Of course, this is prior to the release of the 2008 electoral roll, and prices may go up. Watch this space… 

192.com  

This was one of the first companies to offer the electoral roll online and has been going several years now. It became the first directory to put together its electoral register data with age information obtained from birth data and now offers the opportunity to do age-limited searches. 

The company says that this will make it easier to identify the person you are looking for, even if they move to different addresses, as their name and age stay the same. 

It has been quick off the mark this year and published its online searchable electoral roll for 2008 on January 17. 

You can search for free, but names come up with no further information.

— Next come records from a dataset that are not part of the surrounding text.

| Formula | Symmetry | Theory | Result |
|---|---|---|---|
| orthorhombic SmZn3 | #62 | DFT-r2SCAN | interband ε2 (0.5 eV) 55; interband ε2 (0.75 eV) 47; interband ε2 (1 eV) 39; interband ε2 (1.25 eV) 38; interband ε2 (1.5 eV) 25; interband ε2 (2 eV) 22 |
| monoclinic U2Mn2C3 | #12 | DFT-r2SCAN | interband ε2 (0.5 eV) 67; interband ε2 (0.75 eV) 64; interband ε2 (1 eV) 50; interband ε2 (1.25 eV) 42; interband ε2 (1.5 eV) 34; interband ε2 (2 eV) 24 |
| hexagonal Y3Rh2AgIn3 | #189 | DFT-r2SCAN | interband ε2 (0.5 eV) 41; interband ε2 (0.75 eV) 33; interband ε2 (1 eV) 33; interband ε2 (1.25 eV) 28; interband ε2 (1.5 eV) 24; interband ε2 (2 eV) 18 |
| hexagonal SrGa2 | #191 | DFT-r2SCAN | interband ε2 (3 eV) 15; interband ε2 (5 eV) 6.5 |
| tetragonal Ba2Zn3In4Ga | #115 | DFT-r2SCAN | interband ε2 (3 eV) 14; interband ε2 (5 eV) 4.6 |
| hexagonal RhPd2Zn3Ga3 | #189 | DFT-r2SCAN | interband ε2 (3 eV) 13; interband ε2 (5 eV) 8.7 |
| orthorhombic YSc5Mg6 | #71 | DFT-r2SCAN | interband ε2 (0.5 eV) 22; interband ε2 (0.75 eV) 21; interband ε2 (1 eV) 16; interband ε2 (1.25 eV) 22; interband ε2 (1.5 eV) 23; interband ε2 (2 eV) 17 |
| monoclinic NbPd2Pt2 | #12 | DFT-r2SCAN | interband ε2 (0.5 eV) 85; interband ε2 (0.75 eV) 67; interband ε2 (1 eV) 47; interband ε2 (1.25 eV) 30; interband ε2 (1.5 eV) 23; interband ε2 (2 eV) 37 |
| tetragonal Th2BeC2 | #139 | DFT-r2SCAN | interband ε2 (0.5 eV) 23; interband ε2 (0.75 eV) 15; interband ε2 (1 eV) 7.5; interband ε2 (1.25 eV) 6.7; interband ε2 (1.5 eV) 9.1; interband ε2 (2 eV) 9.0 |
| cubic Mg2RhPd | #225 | DFT-r2SCAN | interband ε2 (0.5 eV) 14; interband ε2 (0.75 eV) 18; interband ε2 (1 eV) 24; interband ε2 (1.25 eV) 28; interband ε2 (1.5 eV) 25; interband ε2 (2 eV) 16 |
| monoclinic LaRh2As2 | #12 | DFT-r2SCAN | interband ε2 (0.5 eV) 28; interband ε2 (0.75 eV) 27; interband ε2 (1 eV) 24; interband ε2 (1.25 eV) 19; interband ε2 (1.5 eV) 19; interband ε2 (2 eV) 14 |
| Sr2Mg4Zn3Al | P-4m2 | DFT-r2SCAN | interband ε2 (3 eV) 9.7; interband ε2 (5 eV) 2.6 |
| orthorhombic CaAu2Ga | #62 | DFT-r2SCAN | interband ε2 (3 eV) 11; interband ε2 (5 eV) 5.9 |
| tetragonal BaTiIr | #129 | DFT-r2SCAN | interband ε2 (0.5 eV) 17; interband ε2 (0.75 eV) 14; interband ε2 (1 eV) 28; interband ε2 (1.25 eV) 26; interband ε2 (1.5 eV) 21; interband ε2 (2 eV) 11 |
| monoclinic K2Tl2Te2Se | #12 | r²SCAN+rVV10 | interband ε2 (3 eV) 5.0; interband ε2 (5 eV) 7.6 |
| tetragonal VCrCo | #129 | DFT-r2SCAN | interband ε2 (0.5 eV) 54; interband ε2 (0.75 eV) 33; interband ε2 (1 eV) 26; interband ε2 (1.25 eV) 35; interband ε2 (1.5 eV) 39; interband ε2 (2 eV) 34 |
| hexagonal Sc2Fe3Al | #194 | DFT-r2SCAN | interband ε2 (0.5 eV) 62; interband ε2 (0.75 eV) 55; interband ε2 (1 eV) 47; interband ε2 (1.25 eV) 38; interband ε2 (1.5 eV) 32; interband ε2 (2 eV) 21 |
| orthorhombic Ca3MgCu3 | #63 | DFT-r2SCAN | interband ε2 (3 eV) 3.8; interband ε2 (5 eV) 2.8 |
| orthorhombic CaCu2In | #51 | DFT-r2SCAN | interband ε2 (3 eV) 7.9; interband ε2 (5 eV) 4.7 |
| Hf3Ir2Si3 | Cmcm | DFT-r2SCAN | interband ε2 (3 eV) 16; interband ε2 (5 eV) 11 |
| tetragonal BaMg2AuGe | #107 | DFT-r2SCAN | interband ε2 (0.5 eV) 13; interband ε2 (0.75 eV) 18; interband ε2 (1 eV) 11; interband ε2 (1.25 eV) 12; interband ε2 (1.5 eV) 14; interband ε2 (2 eV) 26 |
| ZrTiB4 | Immm | DFT-r2SCAN | interband ε2 (3 eV) 13; interband ε2 (5 eV) 10 |
| Fe3Al2Ge | P63/mmc | DFT-r2SCAN | interband ε2 (0.5 eV) 41; interband ε2 (0.75 eV) 33; interband ε2 (1 eV) 30; interband ε2 (1.25 eV) 30; interband ε2 (1.5 eV) 24; interband ε2 (2 eV) 21 |
| Mg2CuZn2 | Cmc21 | DFT-r2SCAN | interband ε2 (3 eV) 8.9; interband ε2 (5 eV) 2.6 |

{"compound": "thermal ALD of NiSi2 on Si-terminated NiSi2(111) from Ni(tmeda)Cl2, then Si2Cl6, then H2", "system": "doses: 10 Pa for 2 s then 100 Pa for 10 s then 100 Pa for 10 s, with 5 s purges, tmeda: tetramethylethylenediamine", "method": "a mean-field microkinetic model on optB88-vdW//rev-vdW-DF2 (worse than guessing on published processes)", "remark": "this model missed its lab check; growth from the precursor alone may be false; the model has no sink for the precursor's carbon, so any that stays limits growth; some by-products' volatility is assumed; saturation is unsure, as dense layers rebuild the surface; self-limited growth, off the film's composition; not yet steady", "net Ni growth per cycle (300 °C) [atoms/nm²]": 0.44, "net Si growth per cycle (300 °C) [atoms/nm²]": 0.10}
compound, symmetry, system, theory, result
Ca10AlTi8NbSi10O50, #2, -, r2SCAN meta-GGA, shear modulus μ 74 GPa; Young's modulus (Y) 188 GPa
chalcopyrite CdSiAs2, I-42d, elements: metals, r2SCAN meta-GGA, lowest antisite pair formation energy 1.82 eV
Compound, Symmetry, Case, Theory, Remark, Result, measured
K4NaAgCl6, Cmmm, +3.38% shear strain between [010] and [001], revPBE+D3(BJ), -, electron band mass 0.54 m_e, -
La3Tl, Pm-3m, -1.2% biaxial strain in the (001) plane, r2SCAN, -, mean atomic volume 32.2 A^3/atom, unstrained La3Tl (Pm-3m): volume 33.75 Å³/atom (diffraction)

If you want more you have to use up a credit and these are available in various packages: 

 

  • 5 credits £9.95 (£1.99 each) + VAT 
  • 100 credits £34.95 (35p each) + VAT 
  • 300 credits £84.95 (28p each) + VAT 
  • 600 credits £149.95 (25p each) + VAT 

 

Credits are valid for 6 months from date of purchase. 

You can also add the Extended Archive Membership for £149.99 + VAT per annum. This is valid for one year and is used to search an extended database of 170 million records, outside of the electoral roll for 2007. 

192.com seems to be a generally expensive option but, remember that these prices include the new 2008 electoral roll data – Tracesmart may put their fees up when their 2008 data is ready. 

The people finder option at 192.com allows you to search the 2008 electoral roll and the other electoral registers back to 2002. It also includes data from company and director reports, the birth, marriage and death registers and directory inquiries. 

For family history, it is also interesting that 192.com have put up the birth, marriage and death indexes (now also on Ancestry.co.uk and the other ancestry websites, and www.findmypast.com. It also has the 1861 census – this and the other census are already on ancestry, and findmypast is planning to include them soon. 

A nice feature with 192.com is the links to 192.com maps, which you can use to map an address. 

Findmypast  

Last year, this was not an option for someone doing family history, or anyone for that matter. Within the last 12 months, the genealogy site www.findmypast.com – which used to be called 1837online.com has launched its own searchable electoral roll. 

The Living Relatives section on findmypast now provides access to the current electoral roll; telephone data updated monthly and historical director information. 

As the site quite correctly says, it is probably the cheapest way of searching the electoral roll if you want the latest one and you only want to do a few searches. 

Each name search costs 10 units, and you can buy 60 units for £6.95 and 280 units for £24.95. 

With this last plan, each credit costs less than a penny, so a single electoral roll search would be 10 pence. And you don’t have to use all your credits on the electoral roll – findmypast has lots of other records more useful to family history, way beyond what 192.com has – including emigration records, ships records etc.

You can also buy larger packages that last a year and give you full access to all the records with unlimited downloads of data.